How to Tell if Your Furniture Really is Antique
Antique hunting is a fun hobby for many. Antique furniture, if properly cared for, can last for centuries. The use of older, denser wood and handcrafted manufacturing methods found in antique furniture is often lacking in modern products. The greater variety of skilled artisans means looking for antique furniture will have plenty of options if the shopper knows where to look.
Still, not all the “antiques” out there are authentic. Some might be fakes meant to swindle the unwary, but more often than not, a non-genuine antique can also be an innocent reproduction meant to copy an older crafting style with modern methods. Either way, for those on the hunt for authentic antiques, differentiating the real from the fake or reproduction is an important task. Fortunately, there are relatively easy ways to determine if a piece of antique furniture is authentic or not.

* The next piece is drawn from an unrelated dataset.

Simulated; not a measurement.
{"formula": "CrV5O12", "space_group": "C2", "property": "orbital make-up of the electronic states", "method": {"name": "r²SCAN+U (U = 1 eV on Cr and 1 eV on V), with Löwdin's projections of the states", "program": "our DFT code", "known_error": "In our tests on eleven compounds of Cr to Ni, VASP's U, which acts on other orbitals than our DFT code's, gave the d states 1 to 9 points more of the valence edge, in one made the lowest empty state another band's, and moved the d states' centre up by up to 0.4 eV and the anion's p down by up to 0.6 in the five where those were compared, while another choice of orbitals often changes a share by 10 to 60% of itself."}, "notes": ["Our DFT code projects the states on free atoms' orbitals, made orthogonal by Löwdin's method, and our own script averages over energy, so counts and shares are approximate.", "A shell's centre is the mean energy of the middle 80% of its filled states, over all its element's atoms, and its marks are the means around their 10% and 90% points. Its count includes its share of the bonds, so a formally empty shell has one too.", "What a shell has below the lowest energy that is counted, as in the 2s bands of N, O and F, is left out, so its count can be short.", "Energies are from the valence-band top, and states are counted down to −12 eV. A shell may have gaps between its marks, so its centre is a mean and needn't be a level. Weight in a distant band can pull a mark far out, and the centre too.", "The U lowers the filled states of the shell that it acts on and raises the empty ones, so these figures depend on its size.", "The shares of the highest filled and the lowest empty state are means over any states that are degenerate with them. Those within 0.3 eV can differ, since a flatter band nearby can outweigh that state.", "The rest of the states lies in shells that aren't named, such as most elements' outer s, or in no orbital, as between the atoms. Most metals' empty p shells aren't projected on, so their neighbours' counts and shares take in part of that weight.", "The remaining notes are on the crystal's structure and ground state.", "In our tests on oxides, the gap in r²SCAN with a U missed measured ones by 0.5 eV on average, and was about as often too wide as too narrow.", "r²SCAN+U can choose the wrong magnetic order, or give one to a crystal that really has none."], "caution": "The crystal's structure or ground state is in some doubt; see the notes after the results.", "values": {"filled_shells": {"Cr 3d": {"electrons_per_atom": 4.0, "centre_eV": -3.05, "lower_mark_eV": -6.0, "upper_mark_eV": -1.1}, "V 3d": {"electrons_per_atom": 3.0, "centre_eV": -4.0, "lower_mark_eV": -6.0, "upper_mark_eV": -0.2}, "O 2p": {"electrons_per_atom": 4.8, "centre_eV": -4.13, "lower_mark_eV": -5.9, "upper_mark_eV": -2.3}}, "shares_within_0.3_eV_of_the_valence_band_top_percent": {"V 3d": 78, "O 2p": 19, "Cr 3d": 2, "the rest": 2}, "shares_within_0.3_eV_of_the_conduction_band_bottom_percent": {"V 3d": 78, "O 2p": 12, "Cr 3d": 6, "the rest": 4}, "shares_of_the_highest_filled_state_percent": {"V 3d": 80, "O 2p": 17, "Cr 3d": 1, "the rest": 2}, "shares_of_the_lowest_empty_state_percent": {"V 3d": 87, "O 2p": 6, "Cr 3d": 2, "the rest": 5}, "other_spins_edge_below_the_valence_band_top_eV": 1.99, "other_spins_edge_above_the_conduction_band_bottom_eV": 0.7, "top_and_bottom_have_opposite_spins": false}, "structure": {"cell": {"a": 10.219, "b": 8.973, "c": 5.443, "beta": 110.25}, "sites": [["Cr", "2a", 0, 0.0005, 0], ["V", "2b", 0, 0.1624, 0.5], ["V", "4c", 0.208, 0.679, 0.0279], ["V", "4c", 0.2185, 0.4689, 0.5635], ["O", "4c", 0.098, 0.0096, 0.3818], ["O", "4c", 0.113, 0.1573, 0.8954], ["O", "4c", 0.1307, 0.3087, 0.4647], ["O", "4c", 0.1368, 0.6076, 0.721], ["O", "4c", 0.1585, 0.5757, 0.2379], ["O", "4c", 0.1641, 0.8668, 0.0492]], "relaxed_in": "r²SCAN+U (U = 1 eV on Cr and 1 eV on V)", "starting_structure": "a calculated one from the Alexandria database"}, "ground_state": {"method": "r²SCAN+U", "program": "our DFT code", "energy_above_hull_meV_per_atom": 59, "magnetic_order": "ferromagnetic"}, "notes_on_the_results": {"notes": ["The remaining notes are on the crystal's structure and ground state.", "The electrons with a U may settle in several states, and this is the lowest that a search found in this cell."]}, "run_times": {"this_property": ["Our DFT code, r²SCAN+U single point with density of states (18 atoms, 80 k-points, 891-point k-mesh for the density of states, spin-polarised): 2.5 min on 16 vCPUs (AMD EPYC)."]}}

One simple method, though not necessarily foolproof, is to look at any drawers the furniture might have. If the dovetails are not hand-cut, it's likely a reproduction. As long as you're looking at the drawer, check the bottom. If it's plywood, proceed with caution. The same with the back of any pieces that have a back, but please note that it could just mean the piece of furniture has been repaired.
The next big potential indicator is dowelling. If the piece of furniture has dowels holding parts together, the odds are good; it's not an actual antique. Artisans of old often worked with denser old forest growth wood that could hold on its own, and dowels would be difficult to produce with hand tools anyway, making them expensive and thus not cost-effective to use.
If all else fails, look for saw marks. Sandpaper and circular saws are relatively modern inventions; if the parts of the furniture are smooth where sawing would have occurred, the odds are good the piece is a reproduction or fake. These are not foolproof methods, as repairs are a constant possibility when it comes to pieces as potentially old as antique furniture.
Antique hunting can be fun, and older furniture is well worth the investment in terms of aesthetic appeal, durability, and utility. The basic checks listed above are good indications of reproduction and fakes. Make sure to ask about the piece and take a good look at it. If you're still in doubt, play it safe and don't buy the potential not-antique at an antique price. The service of an antique expert can also be hired to render an opinion before a purchase.